Mystery Clouds Sisters' Deaths on Phi Phi

Tuesday, October 2, 2012
PHUKET: The final report by Thai police into the mysterious deaths of two Canadian sisters on the island of Phi Phi should have arrived at the Canadian embassy in Bangkok yesterday.

''We sent the report late last week,'' said Colonel Jongrak Pimtong, the Deputy Superintendent of Krabi province, which oversees the popular holiday destination.

''The report concludes that we were unable to establish the cause of their deaths.''

The presence of insecticide was detected in the bodies of Audrey and Noemi Belanger during autopsies performed in Bangkok soon after the women were found dead in their room at a Phi Phi resort on June 15.

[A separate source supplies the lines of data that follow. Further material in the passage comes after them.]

Relaxed surfaces of NiCo3Nb4Sn4 (P-43m)

Miller indices refer to the conventional cell with roughly a = 5.9 Å. A slab's termination, or an adsorbate's site, needn't be the most stable one. Unless it was free, the lattice is the bulk crystal's, which may come from another functional.

A (110) slab (9 Co, 12 Nb, 3 Ni and 12 Sn atoms), relaxed in r2SCAN with the first 12 atoms held:
36
Lattice="5.941 0 0 0 8.4019 0 0 0 25.3188" pbc="T T F"
Sn 4.469 0 11.608
Co 2.971 2.1 11.627
Nb 1.511 4.201 11.591
Sn 4.469 4.201 11.647
Co 2.971 6.301 11.627
Nb 1.511 0 11.664
Co 0 0 13.728
Sn 1.472 2.12 13.728
Nb 4.43 2.064 13.728
Ni 0 4.201 13.728
Sn 1.472 6.282 13.728
Nb 4.43 6.338 13.728
Sn 4.6 0 7.181
Sn 4.578 4.201 7.186
Nb 1.61 0 7.517
Co 2.955 2.091 7.622
Nb 1.558 4.201 7.575
Co 2.955 6.311 7.622
Nb 4.394 2.142 9.448
Nb 4.394 6.26 9.448
Ni -0.001 0 9.514
Co 0.026 4.201 9.523
Sn 1.425 2.079 9.58
Sn 1.425 6.323 9.58
Sn 4.435 0 15.801
Co 2.987 2.092 15.835
Sn 4.409 4.201 15.755
Co 2.987 6.31 15.835
Nb 1.481 0 15.864
Nb 1.458 4.201 15.945
Co 5.899 4.201 17.742
Ni 5.916 0 17.785
Nb 4.465 2.126 17.793
Nb 4.465 6.276 17.793
Sn 1.562 2.094 18.154
Sn 1.562 6.307 18.154

A (111) slab (9 Co, 12 Nb, 3 Ni and 12 Sn atoms), relaxed in r2SCAN with the first 12 atoms held:
36
Lattice="8.4019 0 0 4.2009 7.2762 0 0 0 23.3936" pbc="T T F"
Nb 8.402 2.468 10.82
Nb 6.338 6.042 10.82
Nb 10.466 6.042 10.82
Nb 4.201 2.425 10.88
Ni 0 0 11.692
Co 4.201 0 11.692
Co 2.1 3.638 11.692
Co 6.301 3.638 11.692
Sn 2.081 1.202 12.542
Sn 6.321 1.202 12.542
Sn 4.201 4.873 12.542
Sn 8.402 4.851 12.574
Nb 2.014 1.163 7.487
Nb 6.388 1.163 7.487
Nb 4.201 4.951 7.487
Nb 8.402 4.851 7.593
Ni 4.201 2.425 8.166
Co 8.402 2.395 8.262
Co 6.275 6.079 8.262
Co 10.529 6.079 8.262
Sn 4.201 0.047 9.087
Sn 2.141 3.614 9.087
Sn 6.26 3.614 9.087
Sn 0 0 9.175
Nb 0 0 14.348
Nb 4.201 0.045 14.302
Nb 2.139 3.616 14.302
Nb 6.263 3.616 14.302
Co 2.106 1.216 15.073
Co 6.296 1.216 15.073
Co 4.201 4.844 15.073
Ni 8.402 4.851 15.099
Sn 4.201 2.425 15.949
Sn 8.402 2.429 15.884
Sn 6.305 6.062 15.884
Sn 10.499 6.062 15.884

A (100) slab (12 Co, 16 Nb, 4 Ni and 16 Sn atoms), relaxed in r2SCAN:
48
Lattice="5.941 0 0 0 11.882 0 0 0 26.662" pbc="T T F"
Ni 0.071 11.878 7.595
Co 2.614 8.872 7.668
Sn 4.354 10.463 8.637
Sn 1.641 1.488 8.675
Sn 4.791 4.681 8.739
Sn 1.061 7.12 8.675
Nb 4.501 1.669 9.008
Nb 1.417 10.298 8.983
Nb 1.925 4.257 9.115
Nb 4.046 7.607 9.11
Co 3.023 0.038 10.382
Co 0.098 2.969 10.376
Co 2.937 5.927 10.446
Co 5.82 8.889 10.372
Nb 1.586 1.532 11.734
Nb 1.474 7.471 11.748
Nb 4.39 10.359 11.714
Nb 4.423 4.397 11.781
Sn 4.533 1.468 11.895
Sn 1.446 10.42 11.859
Sn 1.468 4.469 11.969
Sn 4.434 7.4 11.959
Co 3.037 2.974 13.328
Ni 5.92 5.936 13.344
Co 2.904 8.915 13.334
Ni 0.021 11.877 13.318
Sn 1.507 1.459 14.703
Sn 4.473 10.41 14.693
Sn 4.495 4.479 14.803
Sn 1.408 7.409 14.767
Nb 4.467 1.53 14.914
Nb 1.551 4.418 14.948
Nb 4.355 7.473 14.928
Nb 1.518 10.338 14.881
Co 3.004 11.868 16.216
Co 0.121 2.948 16.29
Co 2.918 5.979 16.28
Co 5.843 8.91 16.286
Nb 4.016 10.198 17.547
Nb 1.895 1.666 17.553
Nb 4.525 4.357 17.679
Nb 1.44 7.61 17.654
Sn 1.15 10.622 17.923
Sn 4.88 1.179 17.987
Sn 1.587 4.522 18.025
Sn 4.3 7.429 17.987
Co 3.327 2.931 18.994
Ni 5.87 5.937 19.067

A (221) slab (18 Co, 24 Nb, 6 Ni and 24 Sn atoms), relaxed in r2SCAN with the first 28 atoms held:
72
Lattice="8.4019 0 0 4.2009 12.6028 0 0 0 26.6933" pbc="T T F"
Sn 4.201 7.721 11.346
Nb 2.137 1.376 11.351
Nb 6.265 1.376 11.351
Sn 8.402 7.708 11.382
Co 4.201 2.801 11.854
Ni 8.402 2.801 11.854
Sn 2.081 4.188 12.345
Sn 6.321 4.188 12.345
Nb 8.402 10.539 12.324
Nb 4.201 10.514 12.392
Co 6.301 11.903 12.845
Co 10.502 11.903 12.845
Sn 8.402 0.719 13.326
Nb 6.265 6.977 13.331
Nb 10.539 6.977 13.331
Sn 4.201 0.707 13.362
Co 4.201 8.402 13.835
Ni 8.402 8.402 13.835
Nb 4.201 3.537 14.304
Sn 6.321 9.789 14.325
Sn 10.483 9.789 14.325
Nb 8.402 3.513 14.373
Co 2.1 4.901 14.825
Co 6.301 4.901 14.825
Sn 4.201 6.308 15.343
Sn 8.402 6.321 15.306
Nb 6.265 12.578 15.311
Nb 10.539 12.578 15.311
Nb 2.05 2.871 7.616
Nb 6.352 2.871 7.616
Ni 4.201 4.138 8.023
Co 8.402 4.088 8.085
Sn 2.084 5.75 8.162
Sn 6.317 5.75 8.162
Nb 4.201 11.942 8.475
Nb 8.402 11.895 8.542
Co 2.087 0.647 8.899
Co 6.315 0.647 8.899
Sn 8.402 2.033 9.446
Sn 4.201 2.062 9.374
Nb 6.342 8.318 9.415
Nb 10.462 8.318 9.415
Ni 4.201 9.773 9.812
Co 8.402 9.786 9.846
Nb 4.201 4.933 10.35
Nb 8.402 4.953 10.3
Sn 6.276 11.138 10.357
Sn 10.527 11.138 10.357
Co 6.3 6.339 10.858
Co 10.504 6.339 10.858
Ni 4.201 1.401 15.793
Co 8.402 1.419 15.792
Sn 2.122 2.777 16.238
Sn 6.28 2.777 16.238
Nb 4.201 9.246 16.351
Nb 8.402 9.226 16.402
Co 6.297 10.53 16.724
Co 10.506 10.53 16.724
Nb 2.061 5.557 17.358
Nb 6.341 5.557 17.358
Sn 4.201 11.947 17.538
Sn 8.402 11.951 17.517
Ni 4.201 6.982 17.785
Co 8.402 6.966 17.759
Nb 8.402 2.109 18.145
Sn 6.301 8.367 18.132
Sn 10.503 8.367 18.132
Nb 4.201 2.115 18.218
Co 2.107 3.474 18.598
Co 6.295 3.474 18.598
Sn 4.201 4.804 19.191
Sn 8.402 4.789 19.228

A (210) slab (24 Co, 32 Nb, 8 Ni and 32 Sn atoms), relaxed in r2SCAN:
96
Lattice="11.882 0 0 0 13.2845 0 0 0 25.4076" pbc="T T F"
Co 0.175 4.092 7.616
Co 3.132 10.744 7.613
Sn 4.685 12.804 7.849
Sn 7.544 6.025 7.919
Sn 1.654 6.18 7.874
Sn 10.564 12.681 7.918
Nb 4.511 5.901 8.288
Nb 10.463 5.888 8.264
Nb 7.56 12.537 8.313
Nb 1.622 12.568 8.284
Ni 5.848 7.919 8.815
Co 8.806 1.229 8.885
Co 2.9 1.28 8.867
Ni 11.763 7.913 8.855
Sn 10.367 3.178 9.248
Sn 4.478 3.256 9.217
Sn 1.425 9.837 9.248
Sn 7.417 9.877 9.229
Nb 1.487 3.439 9.375
Nb 7.432 3.398 9.364
Nb 4.409 10.099 9.39
Nb 10.327 10.052 9.394
Co 3.022 5.35 10.078
Co 8.939 5.265 10.071
Co 0.032 11.919 10.08
Co 5.991 11.969 10.066
Nb 4.353 0.641 10.641
Nb 10.292 0.612 10.678
Nb 1.459 7.293 10.72
Nb 7.39 7.304 10.698
Sn 1.382 0.725 10.775
Sn 7.32 0.73 10.801
Sn 10.328 7.336 10.766
Sn 4.404 7.393 10.759
Ni 5.884 2.71 11.359
Ni 11.819 2.69 11.376
Co 2.911 9.333 11.387
Co 8.872 9.326 11.366
Sn 7.393 4.65 12.038
Nb 10.359 4.642 12.012
Nb 4.416 4.679 12.015
Nb 1.501 11.278 11.959
Nb 7.443 11.285 11.973
Sn 1.458 4.649 12.055
Sn 4.451 11.316 12.058
Sn 10.394 11.287 12.07
Co 2.93 0.015 12.708
Co 5.912 6.645 12.682
Co 11.853 6.64 12.726
Co 8.871 13.269 12.7
Sn 4.453 1.998 13.337
Sn 10.392 1.969 13.35
Nb 1.502 2 13.435
Nb 7.442 2.007 13.448
Sn 1.452 8.635 13.37
Nb 4.418 8.643 13.396
Sn 7.399 8.635 13.352
Nb 10.357 8.606 13.392
Co 2.931 3.958 14.042
Co 8.852 3.951 14.021
Ni 5.878 10.595 14.032
Ni 11.825 10.574 14.049
Sn 4.387 5.949 14.642
Sn 10.345 5.892 14.649
Sn 1.379 12.555 14.607
Sn 7.323 12.559 14.633
Nb 1.449 5.981 14.71
Nb 7.4 5.992 14.687
Nb 4.351 12.673 14.73
Nb 10.294 12.643 14.767
Co 0.05 1.315 15.341
Co 5.973 1.365 15.327
Co 8.963 7.935 15.33
Co 2.998 8.019 15.336
Nb 4.386 3.232 16.013
Nb 10.35 3.185 16.018
Nb 7.428 9.845 16.033
Nb 1.491 9.886 16.043
Sn 1.476 3.408 16.179
Sn 7.366 3.448 16.16
Sn 10.419 10.028 16.191
Sn 4.426 10.106 16.16
Co 8.841 12.005 16.541
Co 2.865 12.055 16.522
Ni 5.822 5.372 16.553
Ni 11.789 5.366 16.593
Nb 1.619 0.748 17.094
Nb 7.563 0.717 17.124
Nb 4.522 7.396 17.144
Nb 10.452 7.384 17.12
Sn 4.623 0.603 17.489
Sn 7.595 7.104 17.533
Sn 1.603 7.259 17.489
Sn 10.626 0.48 17.559
Co 9.073 2.541 17.795
Co 6.116 9.193 17.792

A (211) slab (15 Co, 20 Nb, 5 Ni and 20 Sn atoms), relaxed in r2SCAN with the first 18 atoms held:
60
Lattice="8.4019 0 0 0 10.2901 0 0 0 26.9293" pbc="T T F"
Sn 0 0.881 12.241
Ni 0 3.43 12.241
Co 4.201 3.43 12.241
Nb 0 6.047 12.241
Sn 4.201 0.85 12.263
Nb 4.201 5.988 12.283
Sn 2.081 4.28 13.442
Sn 6.321 4.28 13.442
Nb 2.064 9.418 13.432
Nb 6.338 9.418 13.432
Co 2.1 6.86 13.454
Co 6.301 6.86 13.454
Co 0 0 14.666
Ni 4.201 0 14.666
Nb 0 2.558 14.708
Nb 4.201 2.617 14.666
Sn 0 7.71 14.688
Sn 4.201 7.741 14.666
Sn 0 7.574 7.318
Ni 0 10.178 7.514
Co 4.201 0.255 7.555
Nb 0 2.717 7.56
Nb 4.201 2.56 7.696
Sn 2.011 0.847 8.492
Sn 6.391 0.847 8.492
Co 2.054 3.491 8.636
Co 6.348 3.491 8.636
Nb 2.013 6.011 8.642
Nb 6.389 6.011 8.642
Ni 4.201 6.934 9.734
Sn 4.201 4.398 9.824
Nb 0 9.396 9.802
Nb 4.201 9.539 9.76
Sn 0 4.296 9.896
Co 0 6.825 9.882
Co 2.103 0.02 11.016
Co 6.299 0.02 11.016
Nb 2.158 2.539 10.988
Nb 6.244 2.539 10.988
Sn 2.142 7.737 11.01
Sn 6.26 7.737 11.01
Sn 2.093 0.827 15.769
Sn 6.309 0.827 15.769
Co 2.136 3.4 15.891
Co 6.266 3.4 15.891
Nb 2.099 5.956 15.922
Nb 6.303 5.956 15.922
Co 4.201 6.933 17.019
Ni 0 6.809 17.077
Nb 0 9.491 17.173
Nb 4.201 9.551 17.192
Sn 0 4.137 17.267
Sn 4.201 4.447 17.259
Co 2.059 0.086 18.137
Co 6.343 0.086 18.137
Nb 2.511 2.377 18.111
Nb 5.891 2.377 18.111
Sn 2.119 7.806 18.189
Sn 6.283 7.806 18.189
Sn 0 1.454 19.24

A (310) slab (18 Co, 24 Nb, 6 Ni and 24 Sn atoms), relaxed in r2SCAN with the first 36 atoms held:
72
Lattice="5.941 0 0 0 18.7871 0 0 0 28.8703" pbc="T T F"
Sn 1.472 0.017 12.095
Co 2.971 4.697 12.087
Sn 1.472 9.376 12.078
Nb 4.43 9.426 12.103
Co 2.971 14.09 12.087
Nb 4.43 18.754 12.07
Ni 0 1.879 13.026
Sn 4.469 6.584 13.009
Co 0 11.272 13.026
Nb 1.511 15.985 12.993
Sn 4.469 15.96 13.043
Nb 1.511 6.559 13.059
Nb 4.43 13.118 13.949
Sn 1.472 3.74 13.957
Nb 4.43 3.79 13.982
Co 2.971 8.454 13.965
Sn 1.472 13.168 13.974
Co 2.971 17.848 13.965
Nb 1.511 0.923 14.937
Sn 4.469 0.948 14.888
Co 0 5.636 14.905
Nb 1.511 10.349 14.872
Sn 4.469 10.324 14.922
Ni 0 15.03 14.905
Co 2.971 2.818 15.844
Nb 4.43 7.482 15.828
Co 2.971 12.212 15.844
Sn 1.472 16.891 15.836
Sn 1.472 7.532 15.853
Nb 4.43 16.941 15.861
Co 0 0 16.784
Nb 1.511 4.713 16.751
Sn 4.469 4.688 16.801
Ni 0 9.394 16.784
Nb 1.511 14.074 16.816
Sn 4.469 14.099 16.766
Ni 0.218 0.136 7.697
Sn 1.736 2.133 8.139
Nb 4.589 1.856 8.56
Sn 4.475 17.738 9.141
Nb 1.58 17.914 9.368
Co 5.919 3.693 9.471
Ni 0.005 13.255 9.572
Sn 1.558 5.768 10.03
Sn 1.573 15.077 10.046
Co 3.041 0.907 10.246
Nb 4.468 5.564 10.304
Nb 4.452 15.064 10.3
Sn 4.359 12.087 11.021
Nb 1.485 2.877 11.066
Sn 4.424 2.807 11.243
Nb 1.473 12.202 11.241
Co 0.016 16.907 11.195
Ni 5.893 7.484 11.252
Co 2.952 6.638 17.577
Sn 1.451 11.244 17.645
Nb 4.336 1.805 17.654
Co 2.985 15.98 17.671
Sn 1.333 2.047 17.839
Nb 4.426 11.271 17.795
Nb 1.589 17.925 18.529
Nb 1.625 8.471 18.584
Co 0.085 13.172 18.615
Sn 4.597 17.771 18.836
Sn 4.616 8.314 18.85
Co 2.983 0.851 19.312
Co 3.015 10.402 19.402
Nb 4.448 14.873 19.54
Sn 1.431 15.219 19.706
Nb 1.72 12.331 20.271
Sn 4.777 12.014 20.731
Co 3.166 14.026 21.164

A (110) slab (18 Co, 24 Nb, 6 Ni and 24 Sn atoms), relaxed in r2SCAN:
72
Lattice="8.4019 0 0 0 11.882 0 0 0 27.4558" pbc="T T F"
Sn 0 7.571 7.521
Sn 4.201 7.582 7.483
Nb 0 10.383 7.569
Nb 4.201 10.422 7.643
Co 2.091 9.023 7.672
Co 6.311 9.023 7.672
Sn 2.115 4.347 9.243
Sn 6.287 4.347 9.243
Ni 0 0.032 9.538
Ni 0 5.914 9.513
Nb 2.136 7.351 9.5
Nb 6.266 7.351 9.5
Co 4.201 0.018 9.57
Nb 2.144 1.514 9.587
Nb 6.258 1.514 9.587
Co 4.201 5.969 9.553
Sn 2.079 10.444 9.668
Sn 6.323 10.444 9.668
Nb 0 4.408 11.519
Nb 4.201 4.429 11.465
Sn 0 1.457 11.62
Co 2.097 2.928 11.563
Co 6.305 2.928 11.563
Sn 0 7.401 11.584
Sn 4.201 7.415 11.633
Sn 4.201 1.467 11.668
Co 2.097 8.901 11.73
Co 6.305 8.901 11.73
Nb 4.201 10.35 11.677
Nb 0 10.355 11.743
Sn 2.111 4.453 13.627
Sn 6.291 4.453 13.627
Nb 2.06 1.489 13.734
Nb 6.342 1.489 13.734
Co 0 5.937 13.694
Ni 4.201 5.928 13.694
Nb 2.06 7.43 13.722
Nb 6.342 7.43 13.722
Sn 2.111 10.394 13.829
Sn 6.291 10.394 13.829
Co 0 11.878 13.762
Ni 4.201 11.869 13.762
Co 2.097 2.96 15.726
Co 6.305 2.96 15.726
Nb 0 4.414 15.713
Sn 4.201 1.474 15.823
Nb 4.201 4.409 15.778
Sn 0 7.398 15.835
Sn 4.201 7.408 15.787
Sn 0 1.46 15.872
Co 2.097 8.869 15.893
Co 6.305 8.869 15.893
Nb 0 10.349 15.937
Nb 4.201 10.37 15.991
Sn 2.079 4.503 17.788
Sn 6.323 4.503 17.788
Co 4.201 0.028 17.903
Ni 0 5.973 17.918
Co 4.201 5.959 17.886
Nb 2.144 7.455 17.868
Nb 6.258 7.455 17.868
Ni 0 11.855 17.942
Nb 2.136 1.41 17.956
Nb 6.266 1.41 17.956
Sn 2.115 10.288 18.213
Sn 6.287 10.288 18.213
Co 2.091 3.082 19.784
Co 6.311 3.082 19.784
Nb 4.201 4.481 19.813
Sn 0 1.63 19.935
Nb 0 4.442 19.887
Sn 4.201 1.641 19.973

Colonel Jongrak told Phuketwan in August that pathologists had detected insecticide in Audrey 20, and Noemi, 26.

Speculation followed that the sisters may have drunk DEET - the most common active ingredient in insecticides - in the customary Phi Phi drinking habit of mixing all kinds of ingredients in ''buckets,'' large and small.

However, no further details have been forthcoming. Restrained by privacy laws, Canadian officials have had nothing to add.

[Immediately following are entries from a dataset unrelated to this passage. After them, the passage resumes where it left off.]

Relaxed crystal structures

CaMo2O7 (P21), relaxed in r2SCANh:
{"group": "P2_1", "cell": {"a": 6.983, "b": 7.324, "c": 7.352, "beta": 100.95}, "sites": [["Ca", "2a", 0.1274, 0, 0.0395], ["Mo", "2a", 0.2433, 0.1074, 0.5651], ["Mo", "2a", 0.3537, 0.5092, 0.0881], ["O", "2a", 0.1033, 0.0442, 0.7267], ["O", "2a", 0.1709, 0.9962, 0.3538], ["O", "2a", 0.1869, 0.6839, 0.0135], ["O", "2a", 0.2059, 0.3166, 0.0663], ["O", "2a", 0.2279, 0.3354, 0.5329], ["O", "2a", 0.4775, 0.991, 0.0538], ["O", "2a", 0.4927, 0.5472, 0.3244]]}

Li2TiMoO6 (R3), relaxed in r2SCANh:
{"group": "R3", "cell": {"a": 5.036, "c": 13.572}, "sites": [["Mo", "3a", 0, 0, 0.002], ["Ti", "3a", 0, 0, 0.5067], ["Li", "3a", 0, 0, 0.2771], ["Li", "3a", 0, 0, 0.7916], ["O", "9b", 0.0449, 0.3334, 0.0634], ["O", "9b", 0.6544, 0.9492, 0.5655]]}

Li2TiMoO6 (R3), relaxed in r2SCANh:
{"group": "R3", "cell": {"a": 5.051, "c": 14.097}, "sites": [["Mo", "3a", 0, 0, 0.145], ["Ti", "3a", 0, 0, 0.8578], ["Li", "3a", 0, 0, 0.3489], ["Li", "3a", 0, 0, 0.634], ["O", "9b", 0.3148, 0.0275, 0.2432], ["O", "9b", 0.6714, 0.9656, 0.7565]]}

ZnTiMoO6 (P3), relaxed in r2SCANh:
{"group": "P3", "cell": {"a": 5.022, "c": 4.489}, "sites": [["Zn", "1a", 0, 0, 0.99], ["Mo", "1b", "1/3", "2/3", 0.4661], ["Ti", "1c", "2/3", "1/3", 0.5901], ["O", "3d", 0.3497, 0.9963, 0.292], ["O", "3d", 0.6427, 0.9902, 0.7573]]}

CdTiMoO6 (P3), relaxed in r2SCANh:
{"group": "P3", "cell": {"a": 5.108, "c": 4.796}, "sites": [["Cd", "1a", 0, 0, 0], ["Mo", "1b", "1/3", "2/3", 0.4713], ["Ti", "1c", "2/3", "1/3", 0.5766], ["O", "3d", 0.3617, 0.9954, 0.3014], ["O", "3d", 0.624, 0.9901, 0.7409]]}

MgTiMoO6 (P3), relaxed in r2SCANh:
{"group": "P3", "cell": {"a": 5.017, "c": 4.518}, "sites": [["Mg", "1a", 0, 0, 0], ["Mo", "1b", "1/3", "2/3", 0.4654], ["Ti", "1c", "2/3", "1/3", 0.587], ["O", "3d", 0.3485, 0.9954, 0.2892], ["O", "3d", 0.6429, 0.9901, 0.7521]]}

MgTiMoO6 (R3), relaxed in r2SCANh:
{"group": "R3", "cell": {"a": 5.104, "c": 13.672}, "sites": [["Mo", "3a", 0, 0, 0.004], ["Ti", "3a", 0, 0, 0.5116], ["Mg", "3a", 0, 0, 0.2884], ["O", "9b", 0.0812, 0.3391, 0.0652], ["O", "9b", 0.6647, 0.9618, 0.5722]]}

ZnTiMoO6 (R3), relaxed in r2SCANh:
{"group": "R3", "cell": {"a": 5.065, "c": 14.144}, "sites": [["Mo", "3a", 0, 0, 0.147], ["Ti", "3a", 0, 0, 0.8584], ["Zn", "3a", 0, 0, 0.6414], ["O", "9b", 0.3203, 0.0125, 0.2418], ["O", "9b", 0.6752, 0.9418, 0.7561]]}

PbTiMoO6 (P3), relaxed in r2SCANh:
{"group": "P3", "cell": {"a": 5.166, "c": 5.388}, "sites": [["Pb", "1a", 0, 0, 0], ["Mo", "1b", "1/3", "2/3", 0.494], ["Ti", "1c", "2/3", "1/3", 0.587], ["O", "3d", 0.3842, 0.9976, 0.3408], ["O", "3d", 0.6138, 0.9913, 0.7415]]}

ZnTiMoO6 (R3), relaxed in r2SCANh:
{"group": "R3", "cell": {"a": 5.092, "c": 14.307}, "sites": [["Mo", "3a", 0, 0, 0.144], ["Ti", "3a", 0, 0, 0.8541], ["Zn", "3a", 0, 0, 0.348], ["O", "9b", 0.3129, 0.0578, 0.2418], ["O", "9b", 0.6636, 0.981, 0.7573]]}

MgTiMoO6 (P21212), relaxed in r2SCANh:
{"group": "P2_12_12", "cell": {"a": 4.954, "b": 13.819, "c": 5.647}, "sites": [["Mg", "2a", 0, 0, 0.8796], ["Mg", "2b", 0, 0.5, 0.4458], ["Mo", "4c", 0.5023, 0.1554, 0.0736], ["Ti", "4c", 0.0178, 0.168, 0.4333], ["O", "4c", 0.1957, 0.0923, 0.1261], ["O", "4c", 0.687, 0.1007, 0.3371], ["O", "4c", 0.6542, 0.0823, 0.8593], ["O", "4c", 0.1628, 0.0808, 0.6145], ["O", "4c", 0.3574, 0.2551, 0.8948], ["O", "4c", 0.8429, 0.2561, 0.63]]}

ZnTiMoO6 (R3), relaxed in r2SCANh:
{"group": "R3", "cell": {"a": 5.045, "c": 27.587}, "sites": [["Mo", "3a", 0, 0, 0.0753], ["Ti", "3a", "2/3", "1/3", 0.0989], ["Zn", "3a", "1/3", "2/3", 0.161], ["Mo", "3a", 0, 0, 0.2393], ["Ti", "3a", "2/3", "1/3", 0.2592], ["Zn", "3a", "1/3", "2/3", 0.3211], ["O", "9b", 0.3427, 0.2762, 0.0458], ["O", "9b", 0.32, 0.008, 0.1238], ["O", "9b", 0.3289, 0.3125, 0.2113], ["O", "9b", 0.3237, 0.0187, 0.2869]]}

ZnTiMoO6 (P21212), relaxed in r2SCANh:
{"group": "P2_12_12", "cell": {"a": 4.937, "b": 13.83, "c": 5.676}, "sites": [["Zn", "2a", 0, 0, 0.874], ["Zn", "2b", 0, 0.5, 0.4575], ["Mo", "4c", 0.5035, 0.1561, 0.0736], ["Ti", "4c", 0.0192, 0.1681, 0.4319], ["O", "4c", 0.1964, 0.0926, 0.1268], ["O", "4c", 0.6897, 0.101, 0.3377], ["O", "4c", 0.6592, 0.0836, 0.8629], ["O", "4c", 0.1706, 0.0802, 0.6116], ["O", "4c", 0.3589, 0.2549, 0.8919], ["O", "4c", 0.8449, 0.2554, 0.6304]]}

ZnTiMoO6 (R3), relaxed in HSE06:
{"group": "R3", "cell": {"a": 5.072, "c": 14.311}, "sites": [["Mo", "3a", 0, 0, 0.147], ["Ti", "3a", 0, 0, 0.8574], ["Zn", "3a", 0, 0, 0.6399], ["O", "9b", 0.3209, 0.0141, 0.2405], ["O", "9b", 0.6738, 0.9379, 0.7567]]}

Krabi Tourism Association president Ittirit Kinglek at first feared that the police were covering up the circumstances of the sisters' deaths. Phi Phi business folk have a reputation for keeping unsavory incidents out of the media.

However, Khun Ittirit was later persuaded that police were restricting information at the request of Canadian authorities.

''I now understand that the police have been asked by the Canadian Embassy to not explain to the media what happened,'' he said last month.

Khun Ittirit told Phuketwan that he thinks it's wrong to suppress information about the mysterious deaths of tourists in Thailand at the request of a foreign government.

''In my opinion,'' he told Phuketwan ''if something happens in Krabi, police need to be clear and explain in Thailand what happened, not wait for Canadian authorities to let us say something.''

Whatever the rationale for the enduring silence from both Canadian and Thai officials, the lack of information plays into the hands of the people who seek to maintain Phi Phi's appeal by suppressing damaging information.

Requests for more information - on the grounds that the public has a right to know what killed the Belanger sisters - have been politely deflected by Canadian officials, noting the country's privacy laws.

Second autopsies on the sisters are understood to have taken place, before their funerals, in Canada.

Colonel Jongrak told Phuketwan that he visited Phi Phi at the weekend, intent on seeing the bars where 20-something tourists drink concoctions of alcohol and other substances, usually mixed in a plastic ''bucket'' then sucked through a straw.

''It was a wet monsoon season weekend so many of the bars were closed,'' he said.

The deaths of the Belangers are doubly mystifying because of the similarity to an unsolved riddle that cost the lives of American Jill St Onge, 27, and Norwegian Julie Bergheim, 22, in 2009.

Ms St Onge and Ms Bergheim, who did not know each other and never met, fell ill while staying in adjoining rooms at a Phi Phi guesthouse not far from the resort where the Belangers died.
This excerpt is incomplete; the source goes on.